Birthday problem: no unique birthday (all collide)

Question

I have another variation of a birthday problem to solve. Given $n$ people and $m$ birthdays (let's keep in generic...), what would be the probability that none of the people has a unique birthday date? I've already run out of ways to approach the problem...

Answer 1

The Inclusion-Exclusion principle gives a formula of sorts. Start with a basic $m^n$ possible sets of birthdays.
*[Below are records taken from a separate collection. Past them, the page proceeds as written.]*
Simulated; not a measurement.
{"formula": "Tl2CuHgBr5", "space_group": "Cmc2_1", "property": "electric field gradients and quadrupole couplings", "method": {"name": "r²SCAN+rVV10", "program": "dft", "known_error": "In our tests on 74 crystals, 83 quadrupole couplings of various elements lay typically 10% from the measured ones, and within 25% four times in five, though small ones can be far off."}, "notes": ["The gradients are for atoms at rest. Vzz is the tensor's principal value of largest size. A coupling is the size of eQVzz/h, for the isotope's tabulated quadrupole moment Q (Stone, IAEA, INDC(NDS)-0833, 2021). A site's number counts its element's sites in the structure's order. The gradients are calculated with harder PAW data than usual, which can change the gradients at elements other than Hg by about a tenth.", "Spin–orbit coupling is left out, which can move the gradients at and beside Tl and Hg. In our tests it moved some heavy elements' by next to nothing, and Bi's in Bi₂Se₃ by over half.", "The remaining notes are on the crystal's structure and ground state.", "r²SCAN binds monovalent Cu in halides too weakly against divalent Cu and the metal, by 0.3 to 0.5 eV for each Cu atom in our tests against measurement. So it makes the real CuCl, CuBr and CuI unstable, and halides with less Cu too stable.", "r²SCAN+rVV10 puts Cu's and Ag's filled d levels too high, so such a compound's gap is typically 1 to 2 eV too narrow, and can close."], "values": {"sites": {"Tl1": {"Vzz_1e21_V_per_m2": 6.41, "asymmetry": 0.75}, "Tl2": {"Vzz_1e21_V_per_m2": 5.94, "asymmetry": 0.15}, "Cu": {"Vzz_1e21_V_per_m2": 4.29, "asymmetry": 0.36, "isotope": "63Cu", "quadrupole_coupling_size_MHz": 22.8, "highest_NQR_line_MHz": 11.7}, "Br1": {"Vzz_1e21_V_per_m2": -15.5, "asymmetry": 0.26, "isotope": "79Br", "quadrupole_coupling_size_MHz": 116, "highest_NQR_line_MHz": 58.6}, "Br2": {"Vzz_1e21_V_per_m2": -19.8, "asymmetry": 0.39, "isotope": "79Br", "quadrupole_coupling_size_MHz": 148, "highest_NQR_line_MHz": 75.8}, "Br3": {"Vzz_1e21_V_per_m2": -6.24, "asymmetry": 0.26, "isotope": "79Br", "quadrupole_coupling_size_MHz": 46.6, "highest_NQR_line_MHz": 23.6}, "Br4": {"Vzz_1e21_V_per_m2": 19.5, "asymmetry": 0.28, "isotope": "79Br", "quadrupole_coupling_size_MHz": 145, "highest_NQR_line_MHz": 73.6}, "Br5": {"Vzz_1e21_V_per_m2": 8.79, "asymmetry": 0.54, "isotope": "79Br", "quadrupole_coupling_size_MHz": 65.6, "highest_NQR_line_MHz": 34.3}}}, "structure": {"cell": {"a": 4.209, "b": 18.521, "c": 13.49}, "sites": [["Tl", "4a", 0, 0.1166, 0], ["Tl", "4a", 0, 0.1275, 0.3708], ["Cu", "4a", 0, 0.4476, 0.2839], ["Hg", "4a", 0, 0.2036, 0.674], ["Br", "4a", 0, 0.0512, 0.6885], ["Br", "4a", 0, 0.297, 0.034], ["Br", "4a", 0, 0.3102, 0.3231], ["Br", "4a", 0, 0.3511, 0.6843], ["Br", "4a", 0, 0.4928, 0.9392]], "relaxed_in": "r²SCAN+rVV10", "starting_structure": "a calculated one from the Alexandria database"}, "ground_state": {"method": "r²SCAN+rVV10", "program": "dft", "energy_above_hull_meV_per_atom": 21, "magnetic_order": "none"}, "run_times": {"this_property": ["r²SCAN+rVV10 single point with electric field gradients (18 atoms, 80 k-points, 800 eV cutoff): 98 s on 16 vCPUs (Intel Xeon)."]}}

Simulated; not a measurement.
{"formula": "KCo2Se3", "space_group": "P2_1/m", "property": "Bader charges", "method": {"name": "r²SCAN, with Bader's analysis of the density", "program": "our DFT code", "known_error": "In our tests on over 100 crystals, our DFT code's and VASP's mean charges of an element differed by 0.01 e in the median, and by about 0.3 e at most, in perchlorates, where our DFT code's match a calculation with all the electrons."}, "notes": ["Sites are numbered by element in the order of the structure's list, and are given only where an element's atoms differ by 0.05 e or more.", "A Bader charge is not an oxidation state: in a salt it's usually smaller, and in an alloy it also counts how the atoms share the space.", "Our own script averages the atoms' charges, and gives any maximum of the density on a bond between two like atoms of a non-metal or metalloid to those atoms.", "The remaining notes are on the crystal's structure and ground state.", "A non-collinear magnetic order, of which none was calculated, may be lower.", "r²SCAN's large moments can open a gap in a chalcogenide or pnictide of Fe, Co or Ni that is really a metal, as FeSe is, though a real gap may also be over twice as wide.", "r²SCAN can choose the wrong magnetic order, or give one to a crystal that really has none."], "caution": "The crystal's structure or ground state is in some doubt; see the notes after the results.", "values": {"mean_charges_e": {"K": 0.81, "Co": 0.61, "Se": -0.68}, "charges_of_unlike_sites_e": {"Se1": -0.51, "Se2": -0.76, "Se3": -0.77}, "mean_basin_volumes_Å3": {"K": 21.5, "Co": 11.5, "Se": 29.2}}, "structure": {"cell": {"a": 8.346, "b": 3.676, "c": 9.773, "beta": 118.2}, "sites": [["K", "2e", 0.0255, 0.25, 0.2505], ["Co", "2e", 0.4817, 0.25, 0.1482], ["Co", "2e", 0.5131, 0.25, 0.592], ["Se", "2e", 0.3453, 0.25, 0.8743], ["Se", "2e", 0.6807, 0.25, 0.4367], ["Se", "2e", 0.7213, 0.25, 0.859]], "relaxed_in": "r²SCAN", "starting_structure": "a calculated one from the Open Quantum Materials Database"}, "ground_state": {"method": "r²SCAN", "program": "our DFT code", "energy_above_hull_meV_per_atom": 49, "magnetic_order": "antiferromagnetic"}, "notes_on_the_results": {"notes": ["The remaining notes are on the crystal's structure and ground state.", "In its magnetic order, a distortion strains the crystal by up to 1.6% and shifts atoms by up to 0.06 Å, which is averaged out in the structure that is given."]}, "run_times": {"this_property": ["Our DFT code, r²SCAN single point with Bader charges, with its SCF unconverged (24 atoms, 100 k-points, spin-polarised): 11 min on 16 vCPUs (Intel Xeon).", "Our DFT code, r²SCAN single point with Bader charges (24 atoms, 100 k-points, spin-polarised): 8.9 min on 32 vCPUs (Intel Xeon).", "Together these used 7.6 vCPU-hours."]}}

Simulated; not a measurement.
{"formula": "Y4Al2O", "space_group": "I4/mmm", "property": "plasma frequency and Fermi velocity", "method": {"name": "r²SCAN", "program": "The DFT code and BoltzTraP2 26.3.1", "known_error": "In our tests on 28 metals, its plasma frequencies missed the measured ones by 13% in the median and were mostly too high, most of all in the magnets Fe and FeSn, at 1.7 and 2.6 times the measured."}, "notes": ["BoltzTraP2 interpolated the bands from 739 irreducible k-points. The sums over the Fermi surface are at 300 K, without spin–orbit coupling. The plasma frequency is Drude's, unscreened. All electrons are taken to have one mean free path λ, which isn't calculated. Correlations that make electrons heavier are left out."], "values": {"plasma_frequency_eV": 1.64, "rms_fermi_velocity_1e5_m_per_s": 2.88, "resistivity_times_mean_free_path_1e-16_ohm_m2": 58.4, "lowest_plasma_frequency_eV": 1.52, "highest_plasma_frequency_eV": 1.87, "resistivity_times_mean_free_path_along_best_axis_1e-16_ohm_m2": 50.6, "resistivity_times_mean_free_path_along_worst_axis_1e-16_ohm_m2": 63.3}, "structure": {"cell": {"a": 4.583, "c": 16.069}, "sites": [["Y", "4c", 0, 0.5, 0], ["Y", "4e", 0, 0, 0.1697], ["Al", "4e", 0, 0, 0.3641], ["O", "2a", 0, 0, 0]], "relaxed_in": "r²SCAN", "starting_structure": "a calculated one from the Alexandria database"}, "ground_state": {"method": "r²SCAN", "program": "dft", "energy_above_hull_meV_per_atom": 81, "magnetic_order": "none"}, "notes_on_the_results": {"notes": ["The plasma frequency is 1.52 eV in the ab plane and 1.87 along c, with a root mean square of 1.64. On their own k-mesh, these sums have 0.30 states per eV and atom at the Fermi level.", "The resistivity times λ is 63.3 × 10⁻¹⁶ Ω m² in the ab plane and 50.6 along c, with a harmonic mean of 58.4."]}, "run_times": {"this_property": ["r²SCAN single point with band energies, 2 runs (7 atoms, 288 k-points): 10 s (bands at 48 k-points) and 15 s (bands at 117 k-points) on 4 vCPUs (AMD EPYC).", "r²SCAN single point with band energies, 5 runs (7 atoms, 288 k-points): from 7 s (bands at 278 k-points) to 15 s (bands at 320 k-points) on 16 vCPUs (AMD EPYC), summing to 56 s.", "BoltzTraP2, band interpolation and Boltzmann transport, 4 runs (7 atoms, 4 bands): from 2 s (48 irreducible k-points) to 8 s (739 irreducible k-points) on 4 vCPUs (AMD EPYC), summing to 16 s.", "Together these used 18 vCPU-minutes."]}}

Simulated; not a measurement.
{"formula": "Mg3Mn4O7", "space_group": "Immm", "property": "effective masses", "method": {"name": "r²SCAN+U without spin–orbit coupling or phonons, as the bare bands' conductivity masses, averaged over each edge's carriers at 300 K", "program": "The DFT code and BoltzTraP2 26.3.1"}, "notes": ["A carrier's mass is the harmonic mean over directions.", "The distance to the next band is the least at one k-point, among the states within 0.1 eV of the edge.", "The moments are held in their order, which a real crystal may have lost at 300 K. Another order, even of nearly the same energy, can halve or double a heavy mass.", "These masses can depend strongly on the U, and with the same U two codes differed by a quarter in one of our tests. Real carriers in such a crystal may hop as small polarons, which are left out.", "The remaining notes are on the crystal's structure and ground state.", "In our tests on oxides of divalent Mn or Ni, the gap in r²SCAN with a U was mostly too narrow, by up to 1.8 eV.", "r²SCAN+U can choose the wrong magnetic order, or give one to a crystal that really has none."], "caution": "Some of these results are doubtful; see the notes after them.", "values": {"electron_mass_mₑ": 0.34, "electron_masses_by_direction_mₑ": {"along b": 0.34, "along c": 0.34, "along a": 0.35}, "electron_density_of_states_mass_mₑ": 0.34, "effective_density_of_conduction_states_at_300_K_per_cm3": 4.9e+18, "distance_to_the_next_conduction_band_of_its_spin_eV": 1.5, "hole_mass_mₑ": 4.6, "hole_masses_by_direction_mₑ": {"along b": 2.5, "along a": 4.2, "along c": 42}, "hole_density_of_states_mass_mₑ": 8.5, "effective_density_of_valence_states_at_300_K_per_cm3": 6.2e+20, "distance_to_the_next_valence_band_of_its_spin_eV": 0.0}, "structure": {"cell": {"a": 3.059, "b": 4.356, "c": 21.646}, "sites": [["Mg", "2a", 0, 0, 0], ["Mg", "4i", 0, 0, 0.1412], ["Mn", "4i", 0, 0, 0.2851], ["Mn", "4i", 0, 0, 0.4286], ["O", "2d", 0.5, 0, 0.5], ["O", "4j", 0.5, 0, 0.0703], ["O", "4j", 0.5, 0, 0.2085], ["O", "4j", 0.5, 0, 0.3565]], "relaxed_in": "r²SCAN+U (U = 1.7 eV on Mn)", "starting_structure": "a calculated one from the Materials Project"}, "ground_state": {"method": "r²SCAN+U", "program": "dft", "energy_above_hull_meV_per_atom": 27, "magnetic_order": "antiferromagnetic"}, "notes_on_the_results": {"notes": ["The magnetic cell is twice as large as the crystal's primitive cell. That folds the bands, so the next band can be the same one, brought from another wavevector."], "on_the_method": {"known_error": "We have no test on magnets or on bands as narrow as its holes', whose masses depend strongly on the functional and the U, and whose real carriers often hop as small polarons."}}, "run_times": {"this_property": ["r²SCAN+U single point with band energies, 6 runs (28 atoms, 162 k-points, spin-polarised): from 26 s (bands at 64 k-points) to 93 s (bands at 320 k-points) on 16 vCPUs (AMD EPYC), summing to 6.3 min.", "BoltzTraP2, band interpolation and Boltzmann transport (28 atoms, 18 bands, 644 irreducible k-points): 46 s on 4 vCPUs (AMD EPYC).", "Together these used 1.7 vCPU-hours."]}}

We want to subtract the number of ways Person1 has a unique birthday. He has one of $m$ birthdays, and everyone else must fit into $m-1$ days. That is $m(m-1)^{n-1}$ ways. In fact, subtract that $n$ times, because there are $n$ people who might have a unique birthday.
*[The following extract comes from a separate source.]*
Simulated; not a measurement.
{"formula": "FePt5Cu4", "space_group": "P4/mmm", "property": "magnetic ground state among collinear orders", "method": {"name": "r²SCAN", "program": "dft", "known_error": "On metals of V to Ni other than oxides and halides in our tests, it told rightly whether a magnet has a net moment or is an antiferromagnet in 82 of 96, made strong magnets' net moments 14% too large on average, and gave moments to 13 of 22 that have no magnetic order. Its competing phases and elements may have used any of our builds. Put on one zero, their energies agreed within 0.13 meV per atom in nine of ten, but about one magnetic run in fifty ended in another state."}, "notes": ["The moments are spins alone, and a site's is that within a sphere whose radius is about 0.4 of its atom's shortest bond.", "A label such as Pt2 counts that element's sites, in the structure's order.", "The values with spin–orbit coupling rest on a further run, with no atom moved and the spins started along c. All the others leave it out.", "r²SCAN puts the magnetic metals Cr, Fe and Co too low in energy beside many of their compounds, so one that has been made can seem unstable, most of all where that element is among its competing phases.", "Plain r²SCAN's moments in the antiferromagnetic metals that we tested were about right where the measured ones are large, but 1 to 2 μB too high where those are about 2 μB or less. Plain r²SCAN also gives moments, small or large, to many metals that have no magnetic order."], "caution": "Some of these results are doubtful; see the notes after them.", "values": {"magnetic_order": "antiferromagnetic", "kind_of_order_is_decided_in_this_method": true, "net_moment_μB_per_formula_unit": 0.0, "site_moments_μB": {"Fe": [3.35, -3.35], "Pt2": [0.3, -0.3]}, "with_spin_orbit": {"sizes_of_spin_moments_μB": {"Fe": 3.33, "Pt": {"from": 0.0, "to": 0.28}}}, "without_it_on_the_same_k_points": {"sizes_of_spin_moments_μB": {"Fe": 3.34, "Pt": {"from": 0.0, "to": 0.29}}}, "list_of_orders": [{"order": "parallel spins", "energy_meV_per_magnetic_atom": 0}, {"order": "the ground state's order (spins opposed in none of the Fe–Fe pairs at 2.76 Å and all at 17.74 Å)", "energy_meV_per_magnetic_atom": 2.8}, {"order": "spins opposed in all of the Fe–Fe pairs at 2.76 Å and none at 17.74 Å", "energy_meV_per_magnetic_atom": 33}, {"order": "spins opposed in all of the Fe–Fe pairs at 2.76 Å and all at 17.74 Å", "energy_meV_per_magnetic_atom": 56}]}, "structure": {"cell": {"a": 2.758, "c": 17.82}, "sites": [["Fe", "1a", 0, 0, 0], ["Pt", "1d", 0.5, 0.5, 0.5], ["Pt", "2h", 0.5, 0.5, 0.1005], ["Pt", "2h", 0.5, 0.5, 0.301], ["Cu", "2g", 0, 0, 0.2023], ["Cu", "2g", 0, 0, 0.4006]], "relaxed_in": "r²SCAN", "starting_structure": "a calculated one from the Alexandria database"}, "ground_state": {"method": "r²SCAN", "program": "dft", "energy_above_hull_meV_per_atom": 31}, "notes_on_the_results": {"notes": ["By their coarse meshes of k-points, the list's energies can be several meV off.", "Spins are parallel out to 17.66 Å, and opposed in all of the Fe–Fe pairs at 17.82 Å and in all at 18.03 Å. The spins form alternating (001) layers, 17.8 Å apart.", "This is the lowest state found from ten collinear starts. The list's distances and energies, per Fe, are from rougher runs with fewer k-points, on the structure relaxed from parallel spins. With the two compared states relaxed and with the full k-points, this state lies 10.8 meV per Fe below parallel spins. The list leaves out further states, from +58 up."]}}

But if two people have unique birthdays. There are $m\choose2$ ways to choose the days and $n\choose2$ ways to choose the people. They match up in $2!$ ways. We subtracted that twice (once for A and once for B) and need to add it back in once.
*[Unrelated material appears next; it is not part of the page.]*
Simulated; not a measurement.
{"formula": "Al3TiN4", "space_group": "Pm-3m", "property": "surface energy and work function", "of": {"face": "(2 1 0)", "terminations": ["TiN (out of AlTiN2), with Al2N2 at 0.92 Å beneath it as cut", "AlN (out of AlTiN2), with Al2N2 at 0.92 Å beneath it as cut"]}, "method": {"name": "r²SCAN on a slab", "program": "dft", "known_error": "In our r²SCAN tests on four faces of Fe and Ni, work functions were 0.25 to 1.0 eV too low, and Fe's mean surface energy matched measurement; other magnets' are untested."}, "notes": ["The slab was started in the crystal's magnetic order, and no other was tried at the face.", "The surface stress is rough: in our test on one face of a metal, it went from 0.8 to 1.9 N/m with the mesh and the thickness.", "The cut shares one plane's atoms unevenly between the two sides, and a face that ends in a whole plane can have very different values.", "The cut breaks 26.5 Al–Ti (2.91 Å), 23.8 Al–N (2.05 Å) and 7.9 Ti–N (2.05 Å) bonds per nm², for the two new faces together.", "The slab's two sides differ, so its energy and stress are their means, and any pair of numbers is in the order of the terminations.", "The slab is bare and stoichiometric. A learned potential (PET-OMat) chose its cut and starting positions, from which r²SCAN relaxed it, with its middle held. A reconstruction may have been missed, and no other thickness was tried."], "caution": "The crystal's structure or ground state is in some doubt; see the notes after the results.", "structure": {"cell": {"a": 4.109}, "sites": [["Al", "3c", 0, 0.5, 0.5], ["Ti", "1a", 0, 0, 0], ["N", "1b", 0.5, 0.5, 0.5], ["N", "3d", 0.5, 0, 0]], "relaxed_in": "r²SCAN", "starting_structure": "an ordered model of a disordered alloy, made by putting other elements into a structure from the Materials Project or the Crystallography Open Database and relaxing it with the learned potential PET-OMat", "slab": {"atoms": 48, "thickness_A": 11.0, "surface_cell": {"a": 4.11, "b": 9.19, "gamma": 90.0}}}, "values": {"mean_surface_energy_J_per_m2": 2.2, "work_function_eV": [2.77, 3.25], "mean_tensile_surface_stress_averaged_over_directions_N_per_m": 2.5, "outer_atoms_move_out_from_slab_middle_A": [{"Ti": 0.0, "N": 0.01}, {"Al": -0.1, "N": 0.03}]}, "ground_state": {"method": "r²SCAN", "program": "dft", "energy_above_hull_meV_per_atom": 293, "magnetic_order": "ferromagnetic", "kind_of_order_is_decided_in_this_method": false}, "notes_on_the_results": {"notes": ["Another cut of this face gives 2.21 J/m², as the mean of its two sides.", "The remaining notes are on the crystal's structure and ground state.", "The magnetic order is undecided, since the lowest states are too close to rank with confidence. DFT often gives a metal weak moments that the real one lacks, so this one's may not be real."]}, "run_times": {"this_property": ["The learned potential PET-OMat, first guess at the structure, which DFT may not use (8 atoms): 7 s on 4 vCPUs (Intel Xeon).", "The learned potential PET-OMat, screening and relaxations of candidate slabs, 3 runs (at most 96 atoms): from 29 s (1 face) to 94 s (7 faces) on 16 vCPUs, summing to 2.6 min.", "r²SCAN relaxation in a fixed cell, 4 runs (spin-polarised, cell with vacuum): from 18 s (24 atoms, 81 k-points, 5 steps) to 2.3 min (48 atoms, 36 k-points, 8 steps) on 16 vCPUs (AMD EPYC), summing to 5.7 min.", "r²SCAN single point, 4 runs (spin-polarised, cell with vacuum): from 20 s (24 atoms, 196 k-points) to 2.5 min (48 atoms, 84 k-points) on 16 vCPUs (AMD EPYC), summing to 6.1 min.", "r²SCAN single point, 6 runs (8 atoms, spin-polarised): from 16 s (3,136 k-points) to 48 s (3,220 k-points) on 4 vCPUs (AMD EPYC), summing to 3.5 min.", "Together these used 4.1 vCPU-hours.", "These runs were for 4 cuts of its faces together."]}}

If three people have unique birthdays, we have already subtracted three times (for A,B,C), added back in three times (for AB,AC,BC) and need to subtract off again.
In the end, it comes to $$\frac{m^n-mn(m-1)^{n-1}+2!{m\choose2}{n\choose2}(m-2)^{n-2}-3!{m\choose3}{n\choose3}(m-3)^{n-3}+...}{m^n}$$ EDIT: Here is an approximation for large $n$ and $m$.
The number of people with a given birthday is a Poisson variable with parameter $\lambda=n/m$, so the probability it is not $1$ is $1-\lambda e^{-\lambda}$. So the chance that no birthday is unique is $$\left(1-\frac nme^{-n/m}\right)^m$$ This goes from $0$ to $1$ when $ne^{-n/m}\approx1$, or $m\approx n/\ln n$